From Johannes Lichtman comes a wisely comic debut novel about a teacher whose efforts to stay sober land him in Sweden, but the refugee crisis forces a very different kind of reckoning.
You don’t have to be perfect to do good...
Jonas Anderson wants a fresh start.
He’s made plenty of bad decisions in his life, and at age twenty-eight he’s been fired from yet another teaching position after assigning homework like, Attend a stranger’s funeral and write about it. But, he’s sure a move to Sweden, the country of his mother’s birth, will be just the thing to kick-start a new and improved—and newly sober—Jonas.

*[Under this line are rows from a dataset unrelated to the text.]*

triclinic C9H12ClN [P-1] was studied in r2SCAN+rVV10, where its C45 equals -0.2 GPa, its C46 equals -1.7 GPa and its C56 equals 0.3 GPa. orthorhombic K2CuMgBr5 [Cmc21] was studied in HSE06, where its theoretical band gap equals 3.48 eV. Within r2SCAN, NiS [P42/mnm] is found to have a S quadrupolar coupling constant C_Q (absolute value) of 1.63 MHz and a highest nuclear quadrupole resonance frequency of sulfur of 0.830 MHz. Within r2SCAN+rVV10, monoclinic Tl2CaCeSe4 [P2/m] is found to have an E above hull of 23 meV per atom, a cohesive energy of the solid of 4.21 eV per atom, a crystal density of 6.41 g/cm^3 and a formation energy per atom including spin-orbit coupling of -1.419 eV per atom. hexagonal CaNiZn [P63/mmc] was studied in r2SCAN, where its Drude plasma frequency equals 5.35 eV, its √⟨v_F²⟩ equals 6.78 ×10⁵ m/s, its ρ_0 × λ equals 12.0 ×10⁻¹⁶ Ω m², its minimum plasma frequency equals 3.95 eV, its highest plasma frequency ω_p in any direction equals 5.93 eV and its ρλ along the most favorable axis equals 9.87 ×10⁻¹⁶ Ω m². skutterudite EuPt4Ge12 was studied in r2SCAN, where its d ln M/d ln V equals 0.03 and its modulus of hydrostatic compression equals 114 GPa. Within r2SCAN, the 99Ru Mössbauer spectrum of NbMnRuZn [F-43m] is found to have a Ru Mössbauer isomer shift with respect to ruthenium metal of -0.15 mm/s, a Mössbauer quadrupole coupling of ruthenium of -0.09 mm/s, a V_zz(Ru) of -1.10 ×10²¹ V/m² and an EFG asymmetry parameter η at the Ru site of 0.00. Within r2SCAN, Sc4Ga5Si2 [P2/m] is found to have an electronic density of states at the Fermi level N(E_F) of 0.45 per eV per atom. Within r2SCAN, BaRh4B [P6/mmm] is found to have a n(Ba 5p) per atom summed over filled states of 5.9, a band center ε_5p − E_F of occupied Ba states of -12.75 eV, a n(Rh 4d) per atom summed over filled states of 8.3, a band center ε_4d − E_F of occupied Rh states of -2.39 eV, a n(B 2p) per atom summed over filled states of 2.3 and a band center ε_2p − E_F of occupied B states of -4.25 eV. Within r2SCAN, trigonal Ti3SnCN [P-3m1] is found to have an enthalpy of formation of -1.14 eV per atom. triclinic C10H18Cl3EuN2O5 [P-1] was studied in r2SCAN+rVV10, where its magnetization equals 0.17 T. orthorhombic C4H2BrIN2 [Pnma] was studied in r2SCAN+rVV10, where its m_e* equals 3.10 mₑ.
r2SCAN+rVV10 gives the reaction Al(acac)* + F* + Hacac(g) → Al(acac)2* + HF(g) at the added Al atom (originally bonded to 5 F) on α-AlF3(01-12) carrying one AlF3 adspecies (1.92 nm² surface cell) (remark: not checked against measurements; a state may be metastable) a reaction energy of the ligand uptake step of -0.58 eV.
HSE06-D3(BJ)//r2SCAN+rVV10 gives the reaction Hf* + F* + Si(CH3)3(OCH3)(g) → Hf(OCH3)* + SiF(CH3)3(g) at a top Hf atom (originally bonded to already come out onto the surface, 6.3 Å from its site, and has 6 F) on F-covered monoclinic HfO2(-111), 18.3 F atoms/nm² (on a reconstructed surface, cell area 1.31 nm²) (remark: not checked against measurements; includes a rearrangement of the surface; the surface has many rebuilt forms, and lower ones may exist; the surface is metastable, as it has a lower form) a reaction energy of the ligand uptake step of -0.44 eV.
rev-vdW-DF2//r2SCAN+rVV10 predicts that the reaction Al(OCH3)* + F* + Si(CH3)3(OCH3)(g) → Al(OCH3)2* + SiF(CH3)3(g) at a top Al atom (originally bonded to 3 O and 3 F) on fluorinated α-Al2O3(0001), θ(F) = 15.3 nm⁻² (1.37 nm² surface cell) (remark: not checked against measurements; a state may be metastable) has a reaction energy of the ligand uptake step of -0.23 eV.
[RPBE ΔSCF on r2SCAN+rVV10 geometries] TiN(100) (clean surface), surface N atom (bonded to 5 Ti, and to Si of the adsorbate; 0.1 Å above the adsorbate-free surface's top heavy atom) beside intact adsorbed SiH2Cl2, θ = 0.86 nm⁻² (remark: its lab check passed, but had no case like this; at best metastable, as a reacted form is lower): N 1s XPS peak position on a Fermi-referenced binding-energy scale calibrated with one measured line = 397.54 eV, N 1s binding energy shift relative to the substrate peak = 0.32 eV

Simulation summary

Compound	Space group	Functional	Number of electrons in occupied 5d states per La atom	Occupied La 5d band center relative to the Fermi level [eV]	Number of electrons in occupied 4f states per La atom	Occupied La 4f band center relative to the Fermi level [eV]	Number of electrons in occupied 5s states per In atom	Occupied In 5s band center relative to the Fermi level [eV]
In4MgLa5	P4/mmm, tetragonal	r2SCAN	2.3	-1.51	0.1	-0.85	1.2	-5.32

DFT results

1. (101) surface of α-cristobalite SiO2 with Si-CH3 groups at a coverage of 4.9 nm⁻², F atom (in C4F6; bonded to C; F-C 1.31 Å; one of 3 alike) of reacted hexafluorobutadiene (turned into C5H3F6 (with CH3 from the slab, on Si)), coverage = 0.61/nm2: r2SCAN on r2SCAN+rVV10 geometries (remark: other products may be lower) F Bader charge (ground state) -0.66 e, Bader charge of F with the core hole (hole charge included) 0.07 e, number of electrons gained by the adsorbate on core-hole formation from Bader analysis, which overestimates the charge transfer 0.14, full span of initial-state F 1s XPS shifts within the set of like atoms (highest − lowest) 0.55 eV
2. fluorinated α-Al2O3(1-102), with 8.2 terminal F and 8.2 bridging F per nm², surface F atom (bonded to 3 Al; 1.5 Å below the surface's top heavy atom; one of 10 alike): r2SCAN on r2SCAN+rVV10 geometries (remark: the surface is metastable, as it has a lower form) F Bader charge (ground state) -0.89 e, Bader charge of F with the core hole (hole charge included) -0.09 e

When he arrives in Malmo in 2015, the city is struggling with the influx of tens of thousands of Middle Eastern refugees. Driven by an existential need to “do good,” Jonas begins volunteering with an organization that teaches Swedish to young migrants. The connections he makes there, and one student in particular, might send him down the right path toward fulfillment—if he could just get out of his own way.

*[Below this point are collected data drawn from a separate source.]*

First-principles data

Crystal, Symmetry, Case, experimental value, Method, Remark, Result
α-tin, Fd-3m, -, "C44 36 GPa (gray tin (α), single crystal), Debye temperature 210 K (gray); Sn (I41/amd): Young's modulus 49.9 GPa (cast); Sn (β-Sn (white), I41/amd): shear modulus 19.9 GPa, transverse speed of sound 1650 m/s (293 K)", BLYP, -, DOS near E_F (about ±0.2 eV) 0.129 states/eV per atom; arithmetic mean of the Voigt and Reuss shear moduli 17.34 GPa; Young's modulus E in the Hill approximation 43.05 GPa; single-crystal elastic constant C44 21.56 GPa; shear sound speed (polycrystalline) 1.875 km/s; Debye temperature from elastic constants 181.1 K
IrAgCu, P3m1, -, -, GGA-PBEsol, -, DOS near E_F (about ±0.2 eV) 0.741 states/eV per atom
L11 PtCo, -, -, "PtCo (CuAuI type, P4/mmm): ordered moment 1.6 μB (for Co, ordered)", GGA-PBEsol, -, DOS near E_F (about ±0.2 eV) 1.035 states/eV per atom; mean Fermi speed 4.009 10⁵ m/s; spin polarization P close to the Fermi level -64.12 %; largest local spin magnetic moment μ_spin 1.848 μ_B; energy relative to the CsCl-type phase -133.5 meV atom⁻¹
hexagonal manganese sulfide (MnS), P63/mmc, under uniaxial strain of -2.4% in the [11-20] direction, -, WC, doubtful, DOS near E_F (about ±0.2 eV) 0.106 states/eV per atom
NbSe2, -, sheet, -, GFN1-xTB (tight binding), -, DOS near E_F (about ±0.2 eV) 1.601 states/eV per atom
LiOsO3, R-3c, -1.5% biaxial strain in the (0001) plane, -, GGA-PBE, -, DOS near E_F (about ±0.2 eV) 0.566 states/eV per atom; strain energy E_s 4.434 meV atom⁻¹; average of the two in-plane principal stresses (tension taken as positive) -4.399 GPa
orthorhombic Cd2BaS3, Cmmm, lattice parameters set to SrCd2S3 values, -, AM05, -, DOS near E_F (about ±0.2 eV) 0.104 states/eV per atom
L12 Zn3Ti, -, -, -, DFT-LDA, -, DOS near E_F (about ±0.2 eV) 0.756 states/eV per atom; mean Fermi speed 3.709 10⁵ m/s; arithmetic mean of the Voigt and Reuss shear moduli 53.67 GPa; Young's modulus E in the Hill approximation 141.3 GPa; single-crystal elastic constant C11 161.3 GPa; single-crystal elastic constant C12 111.9 GPa
orthorhombic Si3GeSn2, Imm2, "+2% biaxial strain in (001), no Poisson relaxation", -, r2SCAN meta-GGA, doubtful, DOS near E_F (about ±0.2 eV) 0.031 states/eV per atom
monoclinic Sn4Ge3C, Pm, -, -, GGA-PBE, -, DOS near E_F (about ±0.2 eV) 0.220 states/eV per atom
B2 AgCd, -, -, -, DFT-LDA, -, DOS near E_F (about ±0.2 eV) 0.243 states/eV per atom; mean Fermi speed 14.78 10⁵ m/s; arithmetic mean of the Voigt and Reuss shear moduli 22.09 GPa; Young's modulus E in the Hill approximation 62.24 GPa; single-crystal elastic constant C11 116.6 GPa; single-crystal elastic constant C12 112.3 GPa
CoAuCu2Zn4, Pmmm, -, -, GGA-PBEsol, -, DOS near E_F (about ±0.2 eV) 0.446 states/eV per atom
trigonal Sn2VS6, P-3m1, under uniaxial strain of -1.5% in the [0001] direction, -, r²SCAN+rVV10, -, DOS near E_F (about ±0.2 eV) 0.293 states/eV per atom; spin polarization P close to the Fermi level 94.53 %; largest local spin magnetic moment μ_spin 1.415 μ_B
tetragonal iron(II) fluoride (FeF2), P42/mnm, "uniaxial strain ∥ [110]: +2%, transverse dimensions constant", "unstrained FeF2 (rutile, P42/mnm): ordered moment 4.05 μB (powder, for Fe, neutron diffraction)", GGA-PBEsol, not the ground state, DOS near E_F (about ±0.2 eV) 0.539 states/eV per atom; spin polarization P close to the Fermi level -100 %; largest local spin magnetic moment μ_spin 3.672 μ_B; strain energy E_s 2.844 meV atom⁻¹; uniaxial tensile stress (negative in compression) 4.625 GPa
tetragonal Sn3CuO4, P4mm, +1% (001) biaxial strain, -, optB88-vdW, -, DOS near E_F (about ±0.2 eV) 0.211 states/eV per atom
tetragonal Cd2Hf3Ca3C2, P-4m2, +1.5% (001) biaxial strain, -, r2SCAN meta-GGA, "doubtful: the average over energy may be far from the value at the Fermi level itself, and can even change the other way", DOS near E_F (about ±0.2 eV) 0.747 states/eV per atom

{"compound": "alpha-quartz SiO2", "space_group": "P3121, No. 152", "method": "PBEsol", "relative total energy (P6222 phase taken as zero) [meV per atom]": -9.96}
{"compound": "rutile GeO2", "space_group": "P42/mnm, No. 136", "method": "PBE", "relative total energy (P6222 phase taken as zero) [meV per atom]": -71.05}
{"compound": "rutile SnO2", "space_group": "P42/mnm, No. 136", "method": "rigid-ion Morse (force field)", "relative total energy (P6222 phase taken as zero) [meV per atom]": -521.2}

Calculated properties

amorphous Ga-Zn oxide (Ga:Zn = 1:5), Zn atom (bonded to 3 O; to 4 O without the defect; 2.69 Å from the defect) at an O vacancy (charge +2; the missing O was bonded to 1 Ga and 3 Zn; nearest metals Zn at 2.3 Å, Zn at 2.4 Å, Ga at 2.7 Å, Zn at 2.7 Å and Zn at 3.2 Å) by LAK on r2SCAN geometries (remark: such values missed their lab check; a learned potential made the glass) → electric quadrupole interaction constant C_Q(⁶⁷Zn) 52.1 MHz
the gas-phase dissociation SeHCl → SeCl + H by r2SCAN-D4//ωB97X-D3(BJ) (remark: not checked against measurements) → energy required to break the bond at T = 0 K 2.94 eV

Simulation summary

| Crystal | Space group | Case | Method | Result |
|---|---|---|---|---|
| tolbachite (CuCl2) | C2/m | sheet, 2 layers | rev-vdW-DF2 | net magnetic moment μ 0.31 μB/atom |
| La-Pd-Sn compound LaPdSn | Pnma | - | DFT-PBEsol | E_f -0.94 eV/atom |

According to r2SCAN meta-GGA, V5Ni (Cmmm) has a frequency of the lowest Γ-point optical mode (negative values denote imaginary frequencies) of 143.3 cm-1.

According to SevenNet-0+D3(BJ) (machine-learned potential), AgGaMg2Se4 (I-42m, tetragonal) (shear strain of +2.25% between the [100] and [001] directions) has a ΔE vs. the undeformed cell of 0.809 meV atom⁻¹ and a τ of 0.455 GPa.

At the PBEsol+D3(BJ) level, Cs2K2Mg4SbAs3 (I4mm) (+0.75% biaxial strain in the (001) plane) shows a ΔE vs. the undeformed cell of 0.491 meV atom⁻¹ and a mean in-plane stress (negative in compression) of 0.450 GPa.

According to GGA-PBEsol, AsAuCa (P-6m2, hexagonal) (under uniaxial strain of +4.5% in the [1-100] direction, other dimensions fixed) (remark: without LO-TO splitting) has a highest Γ-point phonon frequency of 167 cm-1.

At the MACE-MPA-0 (machine-learned potential) level, AsInSeZn (R3m, rhombohedral) (biaxially strained by +0.5% in the (0001) plane) shows a ΔE vs. the undeformed cell of 0.446 meV atom⁻¹ and a mean in-plane stress (negative in compression) of 0.529 GPa.

At the r2SCAN+D3(BJ) level, Ti3SO5 (P31m) (remark: doubtful: two programs disagree under rVV10) shows a frequency of the lowest Γ-point optical mode (negative values denote imaginary frequencies) of -28.03 cm-1.

At the rMS-RPBEl level, V2W (I4/mmm, tetragonal) (in the unit cell of Ta2W) shows a computed VBM–CBM gap of 0.00 eV.

According to EAM (force field), Al5CuTi4 (P-6m2, hexagonal) (remark: without LO-TO splitting) has a highest Γ-point phonon frequency of 285 cm-1.

According to PBEsol+DMFT, AlLaPd2 (R-3m, rhombohedral) has a max. long-lived d moment (PM state) of 0.006 Bohr magnetons, a largest instantaneous d-shell moment m_inst of 0.707 Bohr magnetons and a quasiparticle mass enhancement 1/Z of 1.007.

According to rSCAN, Ba4PPt (P2/m, monoclinic) (biaxially strained by +0.5% in the (010) plane) has a computed VBM–CBM gap of 0.00 eV.

At the AM05 level, spinel Al2MgSe4 shows a ν (Hill average) of 0.314, a polycrystalline longitudinal sound velocity of 4.950 km s⁻¹, a transverse acoustic velocity v_T in polycrystalline form of 2.576 km s⁻¹ and a Debye temperature derived from elastic moduli of 305.5 K.

At the GGA-PBEsol level, LiPtSiY (F-43m, cubic) shows a harmonic average of the effective mass of holes over crystal directions of 0.294 m₀, a G_VRH of 38.97 GPa, a Young's modulus (Voigt–Reuss–Hill average) of 105.2 GPa, an elastic stiffness coefficient c11 of 167.5 GPa and an elastic stiffness coefficient c12 of 91.47 GPa.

DFT results

1. scheelite-type CaSeO₄: r²SCAN+rVV10 formation energy per atom -1.88 eV per atom [experimental value: CaSeO4 (phase not stated): formation enthalpy -265.25 kcal/mol (298 K)]
2. gurimite (Ba₃V₂O₈): r²SCAN+rVV10 formation energy per atom -3.20 eV per atom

Computed values

Formula & Symmetry & Functional & Remark & Formation energy from the elements [eV/atom] \\
\hline
HfTaMnAu9 & I4/mmm & r2SCAN & - & -0.05 \\
ZrGeSeTe3 & Cmc21 & LDA & doubtful: it includes the strain energy of another functional's geometry & -0.61 \\
Sc4GaAlN2 & P-6m2 & LDA & doubtful: it includes the strain energy of another functional's geometry & -1.43 \\
Ga2Mg3Bi3 & Fmmm & AM05 & doubtful: it includes the strain energy of another functional's geometry & -0.05 \\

At the HSE06 level, NiAuCu2Zn4 (space group R-3m) shows a density of states within about 0.4 eV of the Fermi energy of 0.226 states/eV per atom.

At the r2SCAN+SOC level, Sr substituting for Ba in BaPtGa2 (space group R-3m) (1 in 8) shows a density of states within about 0.4 eV of the Fermi energy of 0.643 states/eV per atom.

At the PBEsol level, a neutral W vacancy (site 2 of 2) in TiNbW2N4 (space group Pmm2) (32-atom cell) shows a density of states within about 0.4 eV of the Fermi energy of 0.261 states/eV per atom.

According to r2SCAN, orthorhombic Sr6Y3CdAg5 (space group No. 65) (pair in the close arrangement) has a density of states within about 0.4 eV of the Fermi energy of 0.874 states/eV per atom.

“Such Good Work is, indeed, a bit Jonas-like: it’s wary of affectation or grandstanding; it works small, as if from a sense of modesty, a reluctance to presume; it cuts sincerity with the driest of humor” (The New Yorker). In his debut, Lichtman, “a remarkable thinker and social satirist” (The New York Times Book Review), spins a darkly comic story, brought to life with wry observations and searing questions about our modern world, and told with equal measures of grace and wit.